When we reached Cluny we were too late to take a guided tour, but even a walk around the outside of the ruins of the old monastic buildings gave an idea of how immense this monastery had been.
We dined at a restaurant but were home in bed by 9.30pm, ready for the early start we needed next morning.
Next morning (April 18th) we breakfasted in the gite, then donned our packs before a walk to the boulangerie for fresh bread. My pack felt very heavy at this stage, as we had to carry food for several days, and I had extra clothing for the cold, wet weather that seemed likely.
I hadn't read the route guide or map too carefully, so I was a little surprised by the steepness and length of the initial climb out of Cluny. We met two women who seemed to be teachers at the school on the hill, and they guessed we were on the way to Compostelle, and wished us Bon Chemin. Very French, and very much appreciated.

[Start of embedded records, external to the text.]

* Sr2PtIP (space group P4/mmm): ML-r2SCAN+rVV10 reflectivity for light of wavelength 450 nm 28.6 %
* GeGa5Si (space group P4/mmm): ML-DFT-r2SCAN reflectivity for light of wavelength 450 nm 80.8 %
* Mn2V4Co2NiPd18 (space group P4/nmm): ML-DFT-r2SCAN reflectivity for light of wavelength 450 nm 62.4 %
* Bi4InSe7 (space group P-3m1): ML-r2SCAN+rVV10 reflectivity for light of wavelength 450 nm 56.0 %
* RhAs2 (rhodium diarsenide) (space group C2/m): ML-DFT-r2SCAN reflectivity for light of wavelength 450 nm 50.1 %
* MgFe2BP (space group I4mm): ML-DFT-r2SCAN reflectivity for light of wavelength 450 nm 45.4 %
* Mn6VCr3Ni2 (space group P4/mmm): ML-DFT-r2SCAN reflectivity for light of wavelength 450 nm 49.0 %
* VPd (space group I-43m): ML-DFT-r2SCAN reflectivity for light of wavelength 450 nm 58.4 %
* Ag2Rh2GeSi (space group Pmc21): ML-DFT-r2SCAN reflectivity for light of wavelength 450 nm 46.1 %
* NaTiCa2 (space group R-3m): ML-DFT-r2SCAN reflectivity for light of wavelength 450 nm 60.5 %
* Sr2AuTe (space group Cmcm): ML-r2SCAN+rVV10 reflectivity for light of wavelength 450 nm 30.2 %
* Ni8InP2 (space group P-1): ML-DFT-r2SCAN reflectivity for light of wavelength 450 nm 47.9 %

Machine-learning estimates for materials that may not exist (not first-principles results):

an ML model of a learned potential run on amorphous Al–Sc–O (31.2 at.% Al, 8.8 at.% Sc and 60 at.% O) finished: density = 3.15 g/cm³
ML-HSE06 + SOC run on InxGa1−xAs (x = 0.6875)/GaP1−xSbx (x = 0.9375) heterojunction on InAs(001) (remark: this method failed a lab check) finished: electron barrier from the first layer into the second = 0.83 eV
ML-DD-RSH-CAM run on RuAs4 (ruthenium arsenide) (space group P-1, No. 2), As monovacancy (V_As) (remark: further charges may be stable) finished: transition level above valence band (0/-1) = 0.53 eV
ML-HSE06 run on AlC3PSi3 (space group Pmm2, No. 25) finished: formation energy = -0.32 eV per atom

| Compound | Method | Specific interfacial energy [J m-2] |
|---|---|---|
| titanium nitride contact on aluminum arsenide (110) | ML-r2SCAN meta-GGA | 1.90 |
| platinum monogermanide contact on boron phosphide (001) | ML-r2SCAN meta-GGA | 0.82 |
| NbNi3 contact on β-Ga2O3 (010) | ML-r2SCAN meta-GGA | 1.36 |
| WIr on c-BN(110) | ML-r2SCAN meta-GGA | 4.24 |
| WC on InAlP2(001) | ML-r2SCAN meta-GGA | 2.26 |
| CuZn on Ga2AsP(001) | ML-r2SCAN meta-GGA | 1.03 |
| ScRh3 contact on silicon (110) | ML-r2SCAN meta-GGA | -1.82 |
| nickel monoaluminide contact on 3C-SiC (100) | ML-r2SCAN meta-GGA | 2.05 |
| HfRh3 contact on Ga2AsP (110) | ML-r2SCAN meta-GGA | 0.14 |
| NbAu2 contact on AlGaAs2 (001) | ML-r2SCAN meta-GGA | 1.10 |
| Be4B on c-BN(110) | ML-r2SCAN meta-GGA | 3.58 |
| beryllium contact on F-terminated diamond (110) | ML-r2SCAN meta-GGA | -3.35 |
| Au3Cu contact on aluminum arsenide (001) | ML-r2SCAN meta-GGA | 0.48 |
| pentaniobium trisilicide contact on aluminum arsenide (001) | ML-r2SCAN meta-GGA | 1.39 |
| niobium diboride contact on H-terminated diamond (110) | ML-r2SCAN meta-GGA | 1.46 |
| nickel monoboride contact on cadmium selenide (0001) | ML-r2SCAN meta-GGA | 1.07 |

crystal & space group & case & theory & remark & result \\
\hline
WCrSbO6 & P42nm & at 300 K & ML-r2SCAN+U & - & phonon thermal conductivity of the isotopically pure crystal 22.1 W/(m·K) \\
Y3ZnFe3 & C2/m & - & ML-r²SCAN & - & plasma energy ħω_p 1.74 eV \\
AlGaAs (87.5% Al)/InAlP (75% In) interface, strained to GaAs (001) & - & - & ML-HSE06 + SOC & this method failed a lab check & barrier height for holes going from Al0.875Ga0.125As to In0.75Al0.25P 0.05 eV \\
Sr3In2(AsO4)4 & P21/c & (010) surface & ML-r²SCAN & - & VBM depth below vacuum 6.86 eV \\
Rh (100)/ML Bi2Te3 junction & - & - & ML-r2SCAN+rVV10 with HSE06 band edges & this method failed a lab check & Schottky barrier Φn -0.51 eV \\
melt-quenched amorphous gallium titanium scandium oxide (Ga0.57Ti0.32Sc0.11O1.66) & - & - & ML-r²SCAN & a learned potential made the glass & formation energy per atom -2.66 eV/atom \\
film of trigonal Ta2C (0001) on PrOF (001) [P4/nmm] & - & - & ML-r2SCAN+rVV10 with HSE06 band edges & this method failed a lab check; 4f levels left out & Schottky barrier Φn 2.59 eV \\
C2H5KN3O4NbS & P-1 & neutral O vacancy, O-rich & ML-r2SCAN+rVV10 & - & formation energy E_f 4.01 eV \\
Zr3GeO8 & I-42m & substitutional nitrogen impurity at the oxygen site, under the most favorable growth conditions for the defect & ML-r2SCAN with HSE06 band edges & further charges may be stable & midgap formation energy 2.10 eV \\
PtS2 & R-3m & lithium at an interstitial site & ML-r2SCAN+rVV10 with HSE06 band edges & further charges may be stable & (+/0) charge transition level above the VBM 1.63 eV \\
MgIr6GaCu3 & P-6m2 & - & ML-r²SCAN & - & predicted band gap Eg 0.00 eV \\
Cs2BiH2 & P21/m & (001) surface & ML-r2SCAN+rVV10 & - & surface energy 0.19 J m-2 \\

My education began immediately, as Francis took his opportunities to make sure I knew which direction was indicated by the shell balises- in this case a left turn. At this stage we were sharing the route with the GR3, with the red and white markings, but the Chemin diverged from this at several stages along its length. The bottom marking here was a mark for a new route from Vezelay to Assisi that we shared the path with briefly.
Francis also taught me about some of the flowers that we passed along the way.
We also walked on quite a few sections of forest path, which gave an indication of what lay ahead when I walked on my own in two days' time.
I loved the colours on these felled trunks.
But the great thing about climbing is that you get many wonderful views back over forest and farmland. And some of the views across valleys were just spectacular.
Some of the forest was deciduous, and leaves were budding forth.
It seemed like a long day. We had made an early start, but it was getting close to 4pm before we saw this view of Tramayes down in the valley in front of us.
We were instantly welcomed in the town. A couple who had already walked to Santiago spied us as we entered the centre of town, then they took us to the nearby house where we were staying- at an 'accueil jacquaire'- where someone took pilgrims for Santiago into their own homes.